* **Work task 1**
List every company named in the cloud computing article below.
* **Work task 2**
According to the cloud computing article below, where is SOS based?

* **Given text**
══════

Some enterprises are absolutely ready for the cloud, some have tried it and
been disappointed, and others are merely looking at it as a long-term
applications delivery model that they’ll eventually want to use.

“We’re
seeing all sorts of customers along the path,” said Joe Crawford, the cloud
infrastructure group lead at Verizon.

In
some cases, customers are already seeing beyond the cloud hype and tailoring
their computing not towards the cloud model but towards an applications
delivery model. It’s a minor – but important – difference. He noted that he has
one customer that doesn’t have a cloud strategy; instead, the customer has an
applications strategy and has chosen to use cloud as its tool to bring that
strategy to life.

One
of the most common perceptions about the cloud computing model is that it’ll
save businesses of all sizes bundles of money, but Lawrence McNutt, CTO and
owner of SOS (the lone systems integrator on the panel), shattered that myth
when he said it can actually be more costly to businesses if they’re not
careful.

As
a systems integrator that provides SaaS offerings to its customers, SOS (http://www.team-sos.com/)
is a Loomis, Calif.-based Cisco channel partner. McNutt said that the SaaS
delivery model makes financial sense for some businesses and not for others. In
fact, McNutt said he fields questions from clients about the cost-effectiveness
of cloud all the time, and he can’t provide an affirmative answer in a lot of
cases.

“When
it boils right down to dollars and cents, it’s not consistently more
cost-effective,” McNutt said.

A
key problem is that many businesses thinking moving to the cloud is as easy as
flipping a switch. Voila! Instant cost savings. It’s never that simple, but
vendors and partners constantly have to combat that perception.

“Often
we hear that people want to move to the cloud because it’s more cost-effective.

══════

* **Provided records**

r²SCAN with HSE06 band edges gives Mg on the In site in GaIn3P4 [#215] (Δμ at the growth limit of lowest defect ΔHf) a formation energy with Fermi level at valence band top (charge 0) of 1.21 eV and a formation energy with Fermi level at valence band top (charge -1) of 1.26 eV.
r²SCAN predicts that the (1 1 1) Rh3LaB surface [#221] (terminated by a half-occupied layer of B over LaRh3) has a tensile surface stress averaged over directions of 2.2 N/m.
{"compound": "La₃Cu₄P₄O₂(101) surface", "space_group": "I4/mmm, no. 139", "system": "3.9 Å film", "method": "HSE06", "calculated energy gap [eV]": 0.00}
{"compound": "NbW₄Mo₂(010) surface", "space_group": "Fmm2, no. 42", "system": "8.9 Å film", "method": "rev-vdW-DF2", "calculated energy gap [eV]": 0.00}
Simulation summary

crystal & symmetry & functional & result \\
\hline
Se3V2 & C2/c & r2SCAN & net magnetization 0.46 T; P(EF) 100 % \\
Cr2PPt8 & P4/mmm & r2SCAN & net magnetization 0.43 T; P(EF) 53 % \\
Si4U2W3 & P21/c & r2SCAN & net magnetization 0.34 T; P(EF) 28 % \\
AuO4PdRb2 & Amm2 & r2SCAN & net magnetization 0.068 T \\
Computed values

formula, case, theory, remark, Ga 1s XPS binding energy shift (initial-state approximation) referenced to the mean of all Ga sites in the defect-free film [eV], initial-state Ga 1s core-level binding energy shift relative to the same atom in the defect-free structure [eV]
low-density a-InGaZnO4 (ρ = 5.24 g/cm³), "Ga atom (bonded to 4 O; 3.03 Å from the defect) at an O vacancy (charge 0; the missing O was bonded to 1 Ga and 2 Zn; nearest metals Ga at 1.6 Å, Zn at 1.7 Å, Zn at 2.1 Å, Zn at 2.9 Å and Ga at 3.0 Å)", DFT-r2SCAN, not checked against measurements; a learned potential made the glass; includes a lasting rearrangement of the glass; with the core hole its sign may differ, -0.02, 0.18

Calculated properties

According to optB88-vdW, tetragonal Ba$_4$Rh$_2$AgAuN$_2$ (P4/mmm, #123) (P4/mmm order with 0% unlike pairs) has a calculated VBM–CBM gap of 0.00 eV. According to LDA, monoclinic C$_7$H$_{11}$NO$_4$ (P2$_1$, #4) (remark: doubtful) has a conduction-band effective mass of 3.31 m₀. According to PBEsol, rhombohedral BaBi$_2$HfO$_6$ (R3, #146) (+2.25% shear strain between [0001] and [1-100]) has a total energy per atom referenced to zero strain of 0.643 meV atom⁻¹ and a shear stress σ$_s$ of 0.612 GPa. According to MACE-MPA-0 (machine-learned potential), Ir6Pt (C2/m) has a formation energy per atom of 0.03 eV atom⁻¹. At the PET-MAD-S 1.6 (machine-learned potential) level, monoclinic Cs$_2$Li$_4$Ac$_2$BiSb$_3$ (Cm, #8) shows an atomic volume of 34.4 Å3/atom. At the MEAM (force field) level, orthorhombic Fe$_4$CoNi$_3$ (Fmm2, #42) (remark: not the ground state) shows a Debye temperature (elastic) of 424.6 K. At the rVV10 level, triclinic C$_{10}$HgMn$_2$O$_{10}$ (P$\bar{1}$, #2) (at 3 GPa) shows a m$_h$* (harmonic average over directions) of 3.147 m₀. At the r2SCAN+rVV10 level, rhombohedral ordered CGe$_{0.5}$Si$_{0.5}$ (R3m, #160) shows an atomic volume of 12.0 Å3/atom. According to r2SCAN, Sb2Te3 (R-3c) has a density of 5.732 g/cm^3, an avg. NN distance r$_{NN}$ of 3.023 angstrom, a lattice parameter a of 7.683 angstrom, a lattice parameter c of 21.30 angstrom and an average distance from the Te site to its 4 nearest neighbors of 3.082 angstrom. When Sb2Te3 (R-3m) is measured, the density is 6.5 g/cm³ (300 K). According to PBEsol, InAl2As3 (Imm2) (+1% uniaxial strain along [001]) has a maximum distance from As to its first-shell neighbors of 2.639 angstrom and an average Poisson strain of -0.337 %. At the PBEsol level, RhAu3Cu4 (I4/mmm) shows a c$_{33}$ of 192.0 GPa, a c$_{44}$ of 96.15 GPa, a Poisson's ratio (Voigt–Reuss–Hill average) of 0.372, a polycrystalline longitudinal elastic wave velocity v$_l$ of 4.196 km/s, an isotropic aggregate V$_S$ of 1.891 km/s and a Debye temperature (elastic) of 265.1 K. According to HSE06, hexagonal Hf$_4$Si$_2$GeZn (P$\bar{6}$m2, #187) has an electronic DOS in a window of about ±0.2 eV centered on the Fermi energy of 0.469 states/eV per atom, a VRH shear modulus G of 33.74 GPa, an E$_{Hill}$ of 91.64 GPa, a c$_{11}$ of 124.7 GPa, a c$_{12}$ of 92.97 GPa and a c$_{13}$ of 94.12 GPa. According to HSE06, Hg2CdTe3 (I4/mmm) has a calculated VBM–CBM gap of 0.00 eV. At the PET-MAD-S 1.6 (machine-learned potential) level, tetragonal Pb$_2$SnZnSe$_4$ (P4/mmm, #123) shows a B$_0$ of 48 GPa. According to r2SCAN, orthorhombic FePt$_2$Pd (Pmmm, #47) (on the lattice of FePt2Ni) has an electronic DOS in a window of about ±0.2 eV centered on the Fermi energy of 0.648 states/eV per atom, a mean magnitude of the group velocity on the Fermi surface of 4.645 10⁵ m/s, a spin polarization near E$_F$ of -17.53 %, a maximum spin magnetic moment on a single atom of 3.368 μ_B and a μ$_{orb}$ of the most magnetic element of 0.071 μ_B. According to LDA, orthorhombic LaY$_2$RhPd$_2$Ge$_3$ (Amm2, #38) has a formation energy per atom of -0.96 eV atom⁻¹.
DFT results

- tetragonal Zr3Ni12Ga in P4/mmm: r2SCAN meta-GGA resistivity times mean free path along worst axis 62.8 ×10⁻¹⁶ Ω m², spin polarisation of current 12 %
- monoclinic Mg8Pt2Sn in C2/m: r2SCAN meta-GGA resistivity times mean free path along worst axis 20.1 ×10⁻¹⁶ Ω m²
- orthorhombic Hf3TaNi2 in Fmm2: r2SCAN meta-GGA resistivity times mean free path along worst axis 25.8 ×10⁻¹⁶ Ω m²
- orthorhombic Ti3MoPd2 in Cmmm: r2SCAN meta-GGA resistivity times mean free path along worst axis 14.2 ×10⁻¹⁶ Ω m²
Simulation summary

Ca3Se2S in P-3m1 by r2SCAN+rVV10 -> ΔE_hull 6 meV per atom, crystal binding energy relative to isolated atoms 4.90 eV per atom, calculated density 3.47 g/cc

compound; space group; case; functional; calculated smallest direct gap [eV]; expt.
wurtzite GaSb(10-10); -; 14.9 Å thick film; LDA; 0.471; GaSb (P63mc): band gap 0.84 eV (nanostructure, monochromated valence EELS onset)
monoclinic PtP2SnSe6; C2, no. 5; ultrathin sheet, 2 ML; HSE06@PBE; 1.393; -
zinc-blende Si0.5Ge0.5(110); -; hydrogen-terminated film, 7.8 Å thick; optB88-vdW; 1.387; -
wurtzite ZnO; P63mc; -; HSE06@PBE; 2.449; band gap 3.3 eV (adamantine, 300 K)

First-principles data

## α-cristobalite SiO2(101) with 4.9 single silanols per nm², band of the bend of OH bonded to Hf (mixed with the torsion of OH bonded to Si; one mode per cell) at the reacting site after the step O-HfCl3* + H2O → O-HfCl2(OH)* + HCl (earlier: HfCl4 binds at O-H and loses Cl as HCl), 1.6 nm² cell
r²SCAN+rVV10 results
remark: such values missed their lab check in r2SCAN+rVV10; the product may have lower forms
harmonic wavenumber: 636 cm-1
harmonic wavenumber with D in place of H: 474 cm-1

## hydroxylated m-HfO2(-111) surface (OH coverage: 2.3 nm⁻² terminal, 2.3 nm⁻² bridging), band of the antisymmetric deformation of CH3 bonded to O (6 modes per cell) at the reacting site after the step O-H* + Hf(OMe)4 → O-Hf(OMe)3* + MeOH, cell area 1.3 nm²
rev-vdW-DF2 results
remark: such values missed their lab check in r2SCAN+rVV10; the product may have lower forms
harmonic wavenumber (intensity-weighted mean): 1445 cm-1

## diamond cubic Si (space group Fd-3m), As on Si's site next to interstitial C, charge +1, C1 symmetry, local vibrational mode: the 2nd highest of 2, mainly a stretch of Si-C
HSE06 at r²SCAN's lattice results
harmonic wavenumber (64-site cell, one k-point): 935 cm-1

## alpha-aluminium oxide, carbon–carbon complex (C_Al–C_Al), charge -4, C1 symmetry, local vibrational mode: the 3rd highest of 5, mainly a stretch of O-C
RPBE at r²SCAN's lattice results
remark: its lab check passed, but had no case like this
harmonic wavenumber: 1129 cm-1

## β-Si3N4 (space group P63/m), Si on N's site next to Ti on Si's site, charge +3, Cs symmetry, local vibrational mode: the 2nd highest of 4, mostly of atoms other than the defect's Si, in a phonon gap
r²SCAN results
remark: its lab check passed, but had no case like this
harmonic wavenumber: 827 cm-1
harmonic wavenumber (³⁰Si in place of ²⁸Si at the defect's Si): 826 cm-1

Simulation summary

Within optB88-vdW, the point defect W_Sn in Cu3Au-type Pd₃Sn (1 in every 8 substituted) (remark: doubtful: it includes the strain energy of another functional's geometry) is found to have a substitution energy of 2.08 eV. Within r2SCAN meta-GGA, the (100) face of Rb₂NbO₃F in I4mm (10.0 Å thick) is found to have an ionization energy of 3.76 eV. The (001) surface of TaRhP in Pnma (7.1 Å film) was studied in DFT (PBEsol), where its work function equals 4.28 eV. ordered Zr₂.₅Ti₀.₅Pt₂Ni in Pm was studied in r2SCAN meta-GGA (remark: doubtful: the cell and its end members may not have kept one structure), where its energy of mixing from Ti3Pt2Ni and Zr3Pt2Ni in the P21/m structure equals 7.909 meV/atom. Within MEAM (force field), the (111) face of L12 VCo₃ (6.0 Å thick) is found to have a surface energy of 2.15 J/m2. Ta₂WSi₂ in P4/mbm was studied in HISS, where its calculated band gap equals 0.00 eV. Within DFT (PBEsol), a neutral Zn vacancy (5-fold site) in La2AgZn3Ga4 in P-4m2 (30-atom cell, from the pure elements) (remark: doubtful) is found to have a formation energy of 1.28 eV. Within HSE06 hybrid DFT, the (110) face of RhCoZnSn in F-43m (4.3 Å thick) is found to have a net magnetic moment of 0.54 μB/atom. Within r2SCAN meta-GGA, the (001) surface of V11Pt in Immm (18.7 Å film) is found to have a surface energy of 3.06 J/m2. Within r2SCAN meta-GGA, the point defect Ni_Cu (site 1 of 3) in Cu₅In in Cmmm (1 in every 30 substituted) is found to have a density of states within about 0.4 eV of the Fermi level of 0.312 states/eV per atom. Within DFT (PBEsol), the (010) face of Sc₂Zr₂O₇ in C2/m (8.9 Å thick) is found to have a surface energy of 1.03 J/m2. Within r2SCAN meta-GGA, Sr₄Zn in I4/m is found to have a formation energy of -0.05 eV/atom. Within MVS, the (10-10) face of ScAgSe₂ in P-3m1 (16.7 Å thick) is found to have an ionization energy of 5.88 eV. Within HSE06 hybrid DFT, a (0001) film of CoCu₄ (film thickness ~10 Å, {111}-oriented with respect to the parent cubic axes, Ru in place of the outermost Cu) is found to have a density of states within about 0.2 eV of the Fermi level of 0.498 states/eV per atom, a spin polarisation near the Fermi level of -31.45 % and a largest spin moment on one atom of 2.018 μB. Within MACE-MPA-0 (machine-learned potential), ReW₂Ni₁₂ in I4/m is found to have an elastic constant C44 of 142.0 GPa, a highest zone-centre vibration of the computed cell of 251.2 cm⁻¹, an energy of mixing from ReNi4 and WNi4 in the I4/m structure of -4.906 meV/atom, a Poisson's ratio (Hill average) of 0.306, a longitudinal speed of sound in a polycrystal of 5.649 km/s and a transverse speed of sound in a polycrystal of 2.987 km/s. Within DFT (PBEsol), a sheet of SnTiO₃ is found to have a lattice constant a of 5.074 Å and a height between the outermost atoms of 4.363 Å.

When an O atom (bonded to 4 In at 2.09 to 2.32 Å) in amorphous InGaZnO4 (quenched, defect-free, sample ID 3) is calculated with r2SCAN (remark: such values missed their lab check; a learned potential made the glass), the C_Q (e²qQ/h) of ¹⁷O is 3.76 MHz and the EFG asymmetry parameter η is 0.28.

══════

* **Task output 1**
Verizon, SOS, Cisco

* **Task output 2**
Loomis, Calif.